The New York Times has some details from Paisley's eventful life:
From the 1950s, when he organized vigilante patrols to defend Protestant neighborhoods against I.R.A. attacks, through decades of strife — bombings, assassinations, clashes with British troops and general strikes and riots he had fomented — Mr. Paisley had barnstormed the province, condemning any deal that might have opened the way to peace or power-sharing with the Catholics, who made up 44 percent of Northern Ireland's nearly 1.8 million people.
In a pulpit or at Stormont — the Northern Ireland Parliament that had been emblematic of Protestant hegemony since the partition of Ireland in 1921 — Mr. Paisley was a spellbinding orator, a thundering Jeremiah of relentless political attacks laced with biblical references. The Catholic Church, Sinn Fein, the I.R.A., Irish leaders, even interfering American presidents, were all targets of the Paisley wrath.

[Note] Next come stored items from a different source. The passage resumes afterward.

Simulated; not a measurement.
{"formula": "CdSiN2", "space_group": "Pna2_1", "property": "refractive index and optical absorption", "method": {"name": "r²SCAN by independent particles, moved to HSE06's gap, without excitons, local fields, phonons or spin–orbit coupling", "program": "dft", "known_error": "In our tests on 54 crystals with direct gaps over 1.2 eV, it missed the refractive index measured below the gap by 3% on average, while Abbe numbers were about a quarter too high, and absorption near the edge was often only half the measured."}, "notes": ["The onsets share the error of HSE06's gap. In our tests on 150 semiconductors to which it gave 1 to 4 eV, HSE06 missed the measured gap by 0.3 eV on average, and was up to about 1 eV too narrow in ionic ones.", "The remaining notes are on the crystal's structure and ground state.", "The gap in r²SCAN is typically 20 to 30% too narrow, by our tests."], "caution": "The crystal's structure or ground state is in some doubt; see the notes after the results.", "structure": {"cell": {"a": 5.379, "b": 6.714, "c": 5.25}, "sites": [["Cd", "4a", 0.0756, 0.1241, 0], ["Si", "4a", 0.0628, 0.6248, 0.0036], ["N", "4a", 0.0375, 0.5801, 0.3303], ["N", "4a", 0.1244, 0.1696, 0.4274]], "relaxed_in": "r²SCAN", "starting_structure": "a calculated one from the Alexandria database"}, "values": {"refractive_index_at_long_wavelengths": 2.21, "electronic_permittivity": 4.88, "refractive_index_at_589_nm": 2.27, "refractive_index_at_589_nm_by_polarisation": {"along a": 2.23, "along b": 2.31, "along c": 2.29}, "birefringence_at_long_wavelengths": 0.066, "birefringence_at_589_nm": 0.078, "abbe_number": 26, "onset_of_direct_absorption_at_1_per_μm_eV": 3.79, "onset_above_band_gap_eV": 0.99, "onset_of_direct_absorption_at_10_per_μm_eV": 4.45, "direct_absorption_at_589_nm_per_μm": 0, "efficiency_of_an_ideal_solar_cell_0.5_μm_thick_by_direct_absorption_percent": 0.3}, "ground_state": {"method": "r²SCAN", "program": "dft", "energy_above_hull_meV_per_atom": 17, "magnetic_order": "none"}, "notes_on_the_results": {"notes": ["Every transition is moved up by 0.84 eV, which makes the least direct gap 3.34 eV, as in HSE06. The band gap in HSE06 is 2.81 eV, and without phonons nothing is absorbed between the two.", "The transition across r²SCAN's least direct gap, at Γ, is forbidden or nearly so: its Kane energy 2|p|²/m is under 0.01 eV. The first transition at that point whose mean Kane energy is 1 eV or more lies 0.40 eV higher.", "Direct absorption that is under 1 per μm, but can still matter in a thick piece, begins at the least direct gap of 3.34 eV.", "Some polarisation reaches 1 per μm at 3.74 eV, and at 3.84 eV all of them do, a spread of 0.10 eV. By axis, it is first reached at 3.74 eV along a, 3.84 eV along b and 3.82 eV along c.", "Up to 10 eV, the mean ε₂, smoothed, has peaks of 5.0 at 6.2 eV and 5.4 at 8.3 eV.", "Sunlight (AM1.5G) offers 3.0 mA/cm² above the band gap of 2.81 eV, of which a film 500 nm thick on a mirror, with no reflection at its front, absorbs 0.1 by direct transitions. With only the radiative loss of a perfect absorber with that gap, a film's efficiency would be 0.3%. With so indirect a gap a real film also absorbs with a phonon's help, as silicon does, and could be far more efficient.", "The remaining notes are on the crystal's structure and ground state.", "Learned potentials relaxed some other structures of this formula and put them higher, and DFT didn't calculate them, so one may still be lower."]}, "run_times": {"this_property": ["HSE06 single point with band energies (16 atoms, 54 k-points, bands at 1 k-point): 28 s on 16 vCPUs (AMD EPYC).", "r²SCAN single point with independent-particle optics, 2 runs (16 atoms, 96 k-points): 19 s (1 k-point for the optics, 25 empty bands) and 4.8 min (44 empty bands) on 4 vCPUs (AMD EPYC).", "Together these used 28 vCPU-minutes."]}}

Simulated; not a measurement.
{"formula": "CoTi4Te8", "space_group": "C2/m", "property": "plasma frequency and Fermi velocity", "method": {"name": "r²SCAN+rVV10", "program": "The DFT code and BoltzTraP2 26.3.1", "known_error": "In our tests on 28 metals, its plasma frequencies missed the measured ones by 13% in the median and were mostly too high, most of all in the magnets Fe and FeSn, at 1.7 and 2.6 times the measured."}, "notes": ["BoltzTraP2 interpolated the bands from 1386 irreducible k-points. The sums over the Fermi surface are at 300 K, without spin–orbit coupling. The plasma frequency is Drude's, unscreened. All electrons are taken to have one mean free path λ, which isn't calculated. Correlations that make electrons heavier are left out.", "These are the figures of the magnetic order that is given, and can change much with that order.", "The remaining notes are on the crystal's structure and ground state.", "r²SCAN+rVV10 can give a metal moments that are too large, or that the real one lacks, and can choose the wrong order.", "r²SCAN puts the magnetic metals Cr, Fe and Co too low in energy beside many of their compounds, so this crystal's energy above the hull may be too high."], "structure": {"cell": {"a": 12.72, "b": 7.652, "c": 9.163, "beta": 133.76}, "sites": [["Co", "2a", 0, 0, 0], ["Ti", "4h", 0, 0.2633, 0.5], ["Ti", "4i", 0.2515, 0, 0.0085], ["Te", "4i", 0.0447, 0, 0.3352], ["Te", "4i", 0.4495, 0, 0.6689], ["Te", "8j", 0.2023, 0.2531, 0.169]], "relaxed_in": "r²SCAN+rVV10", "starting_structure": "a guess, made by putting other elements into another crystal's structure, and relaxing or resizing it with learned potentials"}, "values": {"plasma_frequency_eV": 1.97, "rms_fermi_velocity_1e5_m_per_s": 2.82, "resistivity_times_mean_free_path_1e-16_ohm_m2": 37.7, "lowest_plasma_frequency_eV": 1.39, "highest_plasma_frequency_eV": 2.36, "resistivity_times_mean_free_path_along_best_axis_1e-16_ohm_m2": 26.7, "resistivity_times_mean_free_path_along_worst_axis_1e-16_ohm_m2": 72.2, "spin_polarisation_of_current_percent": -2}, "ground_state": {"method": "r²SCAN+rVV10", "program": "dft", "energy_above_hull_meV_per_atom": 28, "magnetic_order": "ferromagnetic"}, "notes_on_the_results": {"notes": ["The plasma frequency is 2.36 eV along b, 2.03 at 9° from the normal to the ab plane and 1.39 at 9° from a, with a root mean square of 1.97.", "The resistivity times λ is 26.7 × 10⁻¹⁶ Ω m² along b, 35.4 at 9° from the normal to the ab plane and 72.2 at 9° from a, with a harmonic mean of 37.7.", "The mean plasma frequency is 1.38 eV for the majority spin and 1.41 eV for the minority spin, which add in squares. In these sums the two spins have 0.22 and 0.25 states per eV and atom, with root-mean-square velocities of 2.89 and 2.75 × 10⁵ m/s. With one relaxation time, the current's spin polarisation is 2%, in favour of the minority spin."]}, "run_times": {"this_property": ["r²SCAN+rVV10 single point with band energies, 9 runs (13 atoms, 336 k-points, spin-polarised): from 57 s (bands at 70 k-points) to 1.7 min (bands at 462 k-points) on 16 vCPUs (AMD EPYC), summing to 13 min.", "BoltzTraP2, band interpolation and Boltzmann transport, 4 runs (13 atoms, 16 bands): from 4 s (70 irreducible k-points) to 9 s (1,386 irreducible k-points) on 4 vCPUs (AMD EPYC), summing to 21 s.", "Together these used 3.5 vCPU-hours."]}}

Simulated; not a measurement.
{"formula": "Hf6RuBi2", "space_group": "P-62m", "property": "Mössbauer parameters", "of": {"nucleus": "99Ru"}, "method": {"name": "r²SCAN", "program": "dft", "known_error": "In our tests its isomer shifts missed 11 measured ones by 0.06 mm/s on average, of a range of 1.9."}, "notes": ["The parameters are for atoms at rest. Velocities are for the γ ray of 89.4 keV. The coupling is eQVzz, for the excited level's tabulated quadrupole moment Q of +231 mb (Stone, IAEA, INDC(NDS)-0833, 2021).", "The isomer shift is against Ru metal, from the density at the nucleus by a straight line that is fitted to the measured shifts of 11 sites. Four of those are complex ions, which we calculated in salts of our own choice. We haven't compared this nucleus's calculated couplings with measured ones.", "Spin–orbit coupling is left out, which can move the gradients at and beside Hf and Bi. In our tests it moved some heavy elements' by next to nothing, and Bi's in Bi₂Se₃ by over half."], "values": {"sites": {"Ru": {"isomer_shift_mm_per_s": 0.28, "quadrupole_coupling_mm_per_s": 1.36, "Vzz_1e21_V_per_m2": 17.5, "asymmetry": 0, "Vzz_axis": "along c"}}}, "structure": {"cell": {"a": 7.907, "c": 3.627}, "sites": [["Hf", "3f", 0.3906, 0, 0], ["Hf", "3g", 0.7564, 0, 0.5], ["Ru", "1a", 0, 0, 0], ["Bi", "2d", "1/3", "2/3", 0.5]], "relaxed_in": "r²SCAN", "starting_structure": "a calculated one from the Alexandria database"}, "ground_state": {"method": "r²SCAN", "program": "dft", "energy_above_hull_meV_per_atom": 22, "magnetic_order": "none"}, "notes_on_the_results": {"notes": ["By Löwdin's projections, Ru's d orbitals hold 7.37 electrons, and dxy + dx²−y² − (dxz + dyz)/2 − dz² is +0.04, with z along the axis of Vzz. These counts move charge from anions to cations, so they compare only between sites with like neighbours, and to about 0.03 electron. A positive imbalance makes Vzz more positive, but uneven p orbitals, which aren't counted, often outweigh it."]}, "run_times": {"this_property": ["r²SCAN single point with electric field gradients (9 atoms, 2,783 k-points): 31 s on 16 vCPUs (AMD EPYC).", "r²SCAN single point with electric field gradients (9 atoms, 1,152 k-points): 52 s on 4 vCPUs (AMD EPYC).", "r²SCAN single point (9 atoms, 686 k-points): 69 s on 4 vCPUs (AMD EPYC).", "Together these used 16 vCPU-minutes."]}}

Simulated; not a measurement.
{"formula": "AlVTe2O8", "space_group": "P2_1/c", "property": "the gap and the moments in HISS, a hybrid with two range separations", "method": {"name": "a middle-range hybrid, starting from the crystal as relaxed in r²SCAN+rVV10", "program": "dft", "run_in": "HISS", "in_general": "HISS has exact exchange only at middle range (Lucero et al., 2012). Spin–orbit coupling and zero-point motion are left out. Allowing for those, in our tests it usually beat HSE06 in main-group semiconductors above 1.5 eV (tetrahedral ones mostly within 0.3), copper and silver halides, and wide-gap ionic crystals, though there it stays too narrow. Narrower gaps were too wide, and transition-metal oxides' by up to 3 eV. The DFT code gives the levels and the moments, and our own scripts find the band edges among them.", "caveats": ["The authors of HISS fitted its three parameters partly to the band gaps of a small set of solids, and this crystal may have been among them."]}, "notes": ["The DFT code calculated the crystal as relaxed in r²SCAN+rVV10, with no atom moved, in HISS, which has exact exchange only at middle range, on PBE: at most 36%, where two electrons are 0.8 Å apart, and none where they meet or are far apart."], "values": {"band_gap_by_HISS_in_eV": 4.46, "excess_of_the_least_direct_gap_over_the_band_gap_by_HISS_in_eV": 0}, "structure": {"cell": {"a": 7.846, "b": 4.8, "c": 17.574, "beta": 113.23}, "sites": [["Al", "4e", 0.011, 0.2498, 0.1758], ["V", "4e", 0.2766, 0.2272, 0.4288], ["Te", "4e", 0.205, 0.6723, 0.0675], ["Te", "4e", 0.3339, 0.7373, 0.7796], ["O", "4e", 0.0332, 0.0798, 0.5796], ["O", "4e", 0.0989, 0.0449, 0.9008], ["O", "4e", 0.0991, 0.5689, 0.2501], ["O", "4e", 0.2226, 0.5675, 0.8624], ["O", "4e", 0.2342, 0.0769, 0.2148], ["O", "4e", 0.3335, 0.1094, 0.5336], ["O", "4e", 0.3738, 0.6116, 0.1795], ["O", "4e", 0.4522, 0.1234, 0.9196]], "relaxed_in": "r²SCAN+rVV10", "starting_structure": "a measured one from the Crystallography Open Database"}, "notes_on_the_results": {"notes": ["Band gap (HISS): 4.46 eV, direct, at the zone-boundary point k = (0.5, 0, 0). The valence bands are as high at a point near k = (0.47, 0, −0.58), to within 0.01 eV. r²SCAN+rVV10's own gap is 2.94 eV, from a point near k = (0, 0.29, 0) to the zone-boundary point k = (0.5, 0, −0.5), and its least direct gap is 2.95 eV. Here k is in the reciprocal axes of the conventional cell."]}, "run_times": {"this_calculation": ["HISS single point with band energies (48 atoms, 18 k-points, bands at 9 k-points): 6.8 min on 32 vCPUs (AMD EPYC)."]}}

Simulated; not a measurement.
{"formula": "BaCuF4", "space_group": "Cmc2_1", "property": "surface energy and band edges", "of": {"face": "(1 1 0)", "termination": "F, with Cu at 0.33 Å, F at 0.68 Å and F at 0.78 Å beneath it as cut"}, "method": {"name": "r²SCAN on a slab", "program": "dft"}, "notes": ["The cut parts a slightly buckled plane of atoms, and a face that ends in the whole plane can have very different values.", "The cut breaks 15.0 Ba–F (2.71 to 2.95 Å) and 10.0 Cu–F (1.92 to 2.29 Å) bonds per nm², for the two new faces together.", "The slab is bare and stoichiometric. A learned potential (PET-OMat) chose its cut and starting positions, from which r²SCAN relaxed it, with its middle held.", "The remaining notes are on the crystal's structure and ground state.", "r²SCAN can choose the wrong magnetic order, or give one to a crystal that really has none."], "caution": "Some of these results are doubtful; see the notes after them.", "values": {"surface_energy_J_per_m2": null, "ionisation_energy_eV": null, "electron_affinity_eV": null}, "structure": {"cell": {"a": 4.536, "b": 13.861, "c": 5.481}, "sites": [["Ba", "4a", 0, 0.1339, 0], ["Cu", "4a", 0, 0.4057, 0.0227], ["F", "4a", 0, 0.0717, 0.5181], ["F", "4a", 0, 0.3009, 0.2407], ["F", "4a", 0, 0.3238, 0.7494], ["F", "4a", 0, 0.4817, 0.3193]], "relaxed_in": "r²SCAN", "starting_structure": "a measured one from the Crystallography Open Database", "slab": {"atoms": 72, "thickness_A": 25.9, "surface_cell": {"a": 5.48, "b": 7.29, "gamma": 90.0}}}, "ground_state": {"method": "r²SCAN", "program": "dft", "energy_above_hull_meV_per_atom": 0, "magnetic_order": "antiferromagnetic"}, "notes_on_the_results": {"notes": ["More than 3.5 Å below the face, neighbouring atoms move 0.5 Å against each other as the slab relaxes, so it may no longer be a piece of this crystal. So its figures are unreliable, and none is given as a value.", "The remaining notes are on the crystal's structure and ground state.", "Learned potentials relaxed some other structures of this formula and put them higher, and DFT didn't calculate them, so one may still be lower.", "Without a U, the gap in r²SCAN of a compound with moments on an open d shell can be several times too narrow."], "on_the_method": {"known_error": "None applies, since it gives no value."}}, "run_times": {"this_property": ["The learned potential PET-OMat, first guess at the structure, which DFT may not use (24 atoms): 12 s on 4 vCPUs (Intel Xeon).", "The learned potential PET-OMat, screening and relaxations of candidate slabs, 5 runs: from 94 s (at most 200 atoms, 1 face) to 7.7 min (at most 96 atoms, 11 faces) on 16 vCPUs (AMD EPYC), summing to 16 min.", "r²SCAN relaxation in a fixed cell, 8 runs (spin-polarised, cell with vacuum): from 38 s (48 atoms, 6 k-points, 5 steps) to 5.6 min (72 atoms, 16 k-points, 7 steps) on 16 vCPUs (AMD EPYC), summing to 20 min.", "r²SCAN single point, 20 runs (spin-polarised): from 14 s (24 atoms, 45 k-points) to 10 min (72 atoms, 48 k-points, cell with vacuum) on 16 vCPUs (AMD EPYC), summing to 56 min.", "r²SCAN single point (120 atoms, 36 k-points, spin-polarised, cell with vacuum): 8.5 min on 32 vCPUs (AMD EPYC).", "r²SCAN single point with band energies, 3 runs (72 atoms, spin-polarised, cell with vacuum): from 2.7 min (12 k-points, bands at 18 k-points) to 6.7 min (24 k-points, bands at 29 k-points) on 16 vCPUs (AMD EPYC), summing to 14 min.", "r²SCAN single point with band energies (24 atoms, 24 k-points, bands at 1 k-point, spin-polarised): 33 s on 4 vCPUs (AMD EPYC).", "HSE06 single point with band energies (24 atoms, 24 k-points, bands at 3 k-points, spin-polarised): 2.1 min on 16 vCPUs (AMD EPYC).", "HSE06 single point, 2 runs (48 atoms, spin-polarised, cell with vacuum): 44 min (6 k-points) and 71 min (9 k-points) on 16 vCPUs (AMD EPYC).", "Together these used 64 vCPU-hours.", "These runs were for 6 cuts of its faces together."]}}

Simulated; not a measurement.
{"formula": "Hg2OsF8", "space_group": "P-1", "property": "Bader charges", "method": {"name": "r²SCAN, with Bader's analysis of the density", "program": "our DFT code", "known_error": "In our tests on over 100 crystals, our DFT code's and VASP's mean charges of an element differed by 0.01 e in the median, and by about 0.3 e at most, in perchlorates, where our DFT code's match a calculation with all the electrons."}, "notes": ["Sites are numbered by element in the order of the structure's list, and are given only where an element's atoms differ by 0.05 e or more.", "A Bader charge is not an oxidation state: in a salt it's usually smaller, and in an alloy it also counts how the atoms share the space.", "Our own script averages the atoms' charges, and gives any maximum of the density on a bond between two like atoms of a non-metal or metalloid to those atoms.", "The values leave out spin–orbit coupling.", "The remaining notes are on the crystal's structure and ground state.", "The magnetic orders were compared without spin–orbit coupling, which is strong on Os, and can change which is lowest.", "r²SCAN can choose the wrong magnetic order, or give one to a crystal that really has none."], "caution": "The crystal's structure or ground state is in some doubt; see the notes after the results.", "values": {"mean_charges_e": {"Hg": 1.33, "Os": 2.41, "F": -0.63}, "charges_of_unlike_sites_e": {"F1": -0.64, "F2": -0.61, "F3": -0.62, "F4": -0.66}, "mean_basin_volumes_Å3": {"Hg": 18.8, "Os": 11.8, "F": 13.8}}, "structure": {"cell": {"a": 4.536, "b": 5.797, "c": 6.624, "alpha": 72.04, "beta": 83.4, "gamma": 77.36}, "sites": [["Hg", "2i", 0.1877, 0.6382, 0.6449], ["Os", "1a", 0, 0, 0], ["F", "2i", 0.1036, 0.986, 0.2843], ["F", "2i", 0.251, 0.6946, 0.9644], ["F", "2i", 0.2953, 0.1905, 0.8654], ["F", "2i", 0.288, 0.4115, 0.4122]], "relaxed_in": "r²SCAN", "starting_structure": "a calculated one from the Alexandria database"}, "ground_state": {"method": "r²SCAN", "program": "our DFT code", "energy_above_hull_meV_per_atom": 26, "magnetic_order": "antiferromagnetic"}, "notes_on_the_results": {"notes": ["The remaining notes are on the crystal's structure and ground state.", "Without a U, the gap in r²SCAN of a compound with moments on an open d shell can be several times too narrow.", "By the formula's charges, its Os has four 5d electrons, and in an octahedron spin–orbit coupling usually leaves such an ion with no moment (J = 0). So the real crystal may well have no moments on Os, and no order of them. In our tests K₂OsBr₆ and Ba₂YIrO₆ kept their moments even with the coupling, though both are really non-magnetic (Warzanowski et al., doi:10.1103/PhysRevB.108.125120, 2023; and Hammerath et al., arXiv:1707.06027, 2017)."]}, "run_times": {"this_property": ["Our DFT code, r²SCAN single point with Bader charges (22 atoms, 140 k-points, spin-polarised): 53 s on 16 vCPUs (Intel Xeon)."]}}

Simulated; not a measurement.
{"formula": "LuAlO3", "space_group": "I4/mcm", "property": "Bader charges", "method": {"name": "r²SCAN, with Bader's analysis of the density", "program": "our DFT code", "known_error": "In our tests on over 100 crystals, our DFT code's and VASP's mean charges of an element differed by 0.01 e in the median, and by about 0.3 e at most, in perchlorates, where our DFT code's match a calculation with all the electrons."}, "notes": ["A Bader charge is not an oxidation state: in a salt it's usually smaller, and in an alloy it also counts how the atoms share the space.", "Our own script averages the atoms' charges, and gives any maximum of the density on a bond between two like atoms of a non-metal or metalloid to those atoms.", "The remaining notes are on the crystal's structure and ground state.", "The gap in r²SCAN is typically 20 to 30% too narrow, by our tests."], "caution": "The crystal's structure or ground state is in some doubt; see the notes after the results.", "values": {"mean_charges_e": {"Lu": 2.22, "Al": 2.6, "O": -1.61}, "mean_basin_volumes_Å3": {"Lu": 11.7, "Al": 3.0, "O": 11.5}}, "structure": {"cell": {"a": 5.162, "c": 7.357}, "sites": [["Lu", "4b", 0, 0.5, 0.25], ["Al", "4c", 0, 0, 0], ["O", "4a", 0, 0, 0.25], ["O", "8h", 0.1855, 0.6855, 0]], "relaxed_in": "r²SCAN", "starting_structure": "a guess, made by putting other elements into another crystal's structure, and relaxing or resizing it with learned potentials"}, "ground_state": {"method": "r²SCAN", "program": "our DFT code", "energy_above_hull_meV_per_atom": 100, "magnetic_order": "none"}, "notes_on_the_results": {"notes": ["The remaining notes are on the crystal's structure and ground state.", "Another structure of this formula, one from the Materials Project in space group Pnma, lies 92 meV per atom below the crystal."]}, "run_times": {"this_property": ["Our DFT code, r²SCAN single point with Bader charges (10 atoms, 7×7×7 k-mesh): 8 s on 4 vCPUs (AMD EPYC)."]}}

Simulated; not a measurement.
{"formula": "HfCoAs", "space_group": "F-43m", "property": "band gap under pressure", "method": {"name": "r²SCAN, from cells of slightly less and more volume with the shape and atoms relaxed, at 0 K", "program": "dft", "known_error": "In our tests of r²SCAN on nine mostly stiff crystals without moments, the gap's dE/d ln V was on average 1.0 eV from the measured one and its dE/dP 7 meV per GPa, though a soft crystal's error per GPa can be many times that."}, "notes": ["The slopes leave out spin–orbit coupling, which can change them.", "The remaining notes are on the crystal's structure and ground state.", "The gap in r²SCAN is typically 20 to 30% too narrow, by our tests."], "caution": "Some of these results are doubtful; see the notes after them.", "structure": {"cell": {"a": 5.769}, "sites": [["Hf", "4a", 0, 0, 0], ["Co", "4c", 0.25, 0.25, 0.25], ["As", "4b", 0.5, 0.5, 0.5]], "relaxed_in": "r²SCAN", "starting_structure": "a calculated one from the Alexandria database"}, "values": {"gap_slope_with_pressure_meV_per_GPa": 5.2, "gap_slope_with_log_volume_eV": -0.88, "least_direct_gap_slope_with_log_volume_eV": -4.59, "hydrostatic_bulk_modulus_GPa": 171}, "ground_state": {"method": "r²SCAN", "program": "dft", "energy_above_hull_meV_per_atom": 0, "band_gap_eV": 1.47, "band_gap_with_spin_orbit_eV": 1.47, "magnetic_order": "none"}, "notes_on_the_results": {"notes": ["With 2% less and more volume (steps of 0.02 in ln V), and the shape and atoms relaxed, the pressure changes by +3.56 and −3.26 GPa, which is a bulk modulus of 171 GPa.", "The r²SCAN gap changes by +17 meV when squeezed and by −19 meV when stretched, so dE/d ln V is −0.88 eV and dE/dP is 5.2 meV per GPa.", "The least direct gap changes by +90 meV when squeezed and by −94 meV when stretched, so its dE/d ln V is −4.59 eV and its dE/dP is 26.9 meV per GPa.", "A slope of under 1 eV in the volume is within the method's error, so even its sign is unsure."]}, "run_times": {"this_property": ["r²SCAN relaxation in a fixed cell, 3 runs (3 atoms, 9×9×9 k-mesh, 1 step): 7 to 8 s each on 4 vCPUs (AMD EPYC), summing to 23 s.", "r²SCAN single point with band energies, 3 runs (3 atoms, 6×6×6 k-mesh, bands at 35 k-points): 4 to 5 s each on 4 vCPUs (AMD EPYC), summing to 14 s.", "Together these used 2.5 vCPU-minutes."]}}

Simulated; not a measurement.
{"formula": "Ti2CuH2", "space_group": "I4/mmm", "property": "plasma frequency and Fermi velocity", "method": {"name": "r²SCAN", "program": "The DFT code and BoltzTraP2 26.3.1", "known_error": "In our tests on 28 metals, its plasma frequencies missed the measured ones by 13% in the median and were mostly too high, most of all in the magnets Fe and FeSn, at 1.7 and 2.6 times the measured."}, "notes": ["BoltzTraP2 interpolated the bands from 207 irreducible k-points. The sums over the Fermi surface are at 300 K, without spin–orbit coupling. The plasma frequency is Drude's, unscreened. All electrons are taken to have one mean free path λ, which isn't calculated. Correlations that make electrons heavier are left out.", "These are the figures of the magnetic order that is given, and can change much with that order."], "caution": "The crystal's structure or ground state is in some doubt; see the notes after the results.", "structure": {"cell": {"a": 3.115, "c": 10.305}, "sites": [["Ti", "4e", 0, 0, 0.3556], ["Cu", "2a", 0, 0, 0], ["H", "4d", 0, 0.5, 0.25]], "relaxed_in": "r²SCAN", "starting_structure": "a calculated one from the Open Quantum Materials Database"}, "values": {"plasma_frequency_eV": 2.99, "rms_fermi_velocity_1e5_m_per_s": 2.64, "resistivity_times_mean_free_path_1e-16_ohm_m2": 16.0, "lowest_plasma_frequency_eV": 2.21, "highest_plasma_frequency_eV": 3.31, "resistivity_times_mean_free_path_along_best_axis_1e-16_ohm_m2": 13.1, "resistivity_times_mean_free_path_along_worst_axis_1e-16_ohm_m2": 28.7}, "ground_state": {"method": "r²SCAN", "program": "dft", "energy_above_hull_meV_per_atom": 53, "magnetic_order": "antiferromagnetic"}, "notes_on_the_results": {"notes": ["The plasma frequency is 3.31 eV in the ab plane and 2.21 along c, with a root mean square of 2.99. On their own k-mesh, these sums have 0.49 states per eV and atom at the Fermi level.", "The resistivity times λ is 13.1 × 10⁻¹⁶ Ω m² in the ab plane and 28.7 along c, with a harmonic mean of 16.0.", "The remaining notes are on the crystal's structure and ground state.", "Only some starts reach its moments, and DFT often gives such a metal moments that the real one lacks, so this one's may not be real."]}, "run_times": {"this_property": ["r²SCAN single point with band energies, 3 runs (10 atoms, 864 k-points, spin-polarised): from 10 s (bands at 207 k-points) to 17 s (bands at 320 k-points) on 16 vCPUs (AMD EPYC), summing to 39 s.", "BoltzTraP2, band interpolation and Boltzmann transport, 2 runs (10 atoms, 14 bands): 7 s (84 irreducible k-points) and 8 s (207 irreducible k-points) on 4 vCPUs (AMD EPYC).", "Together these used 11 vCPU-minutes."]}}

He once called Pope John Paul II the Antichrist. He said he wanted to kick Bill Clinton in the pants for his peace efforts. He refused to attend negotiations and accused some British leaders of plotting to sell Belfast out to what he called the devils in Dublin. His demands for the removal of an Irish flag from Sinn Fein's Belfast office once led to two days of rioting. And he said "no" to almost everything — to civil rights for Catholics, to meetings with Irish leaders, and especially to power-sharing proposals. [The New York Times]
In a statement, British Prime Minister David Cameron said, "[H]is decision to take his party into government with Sinn Féin in 2007 required great courage and leadership, for which everyone in these islands should be grateful."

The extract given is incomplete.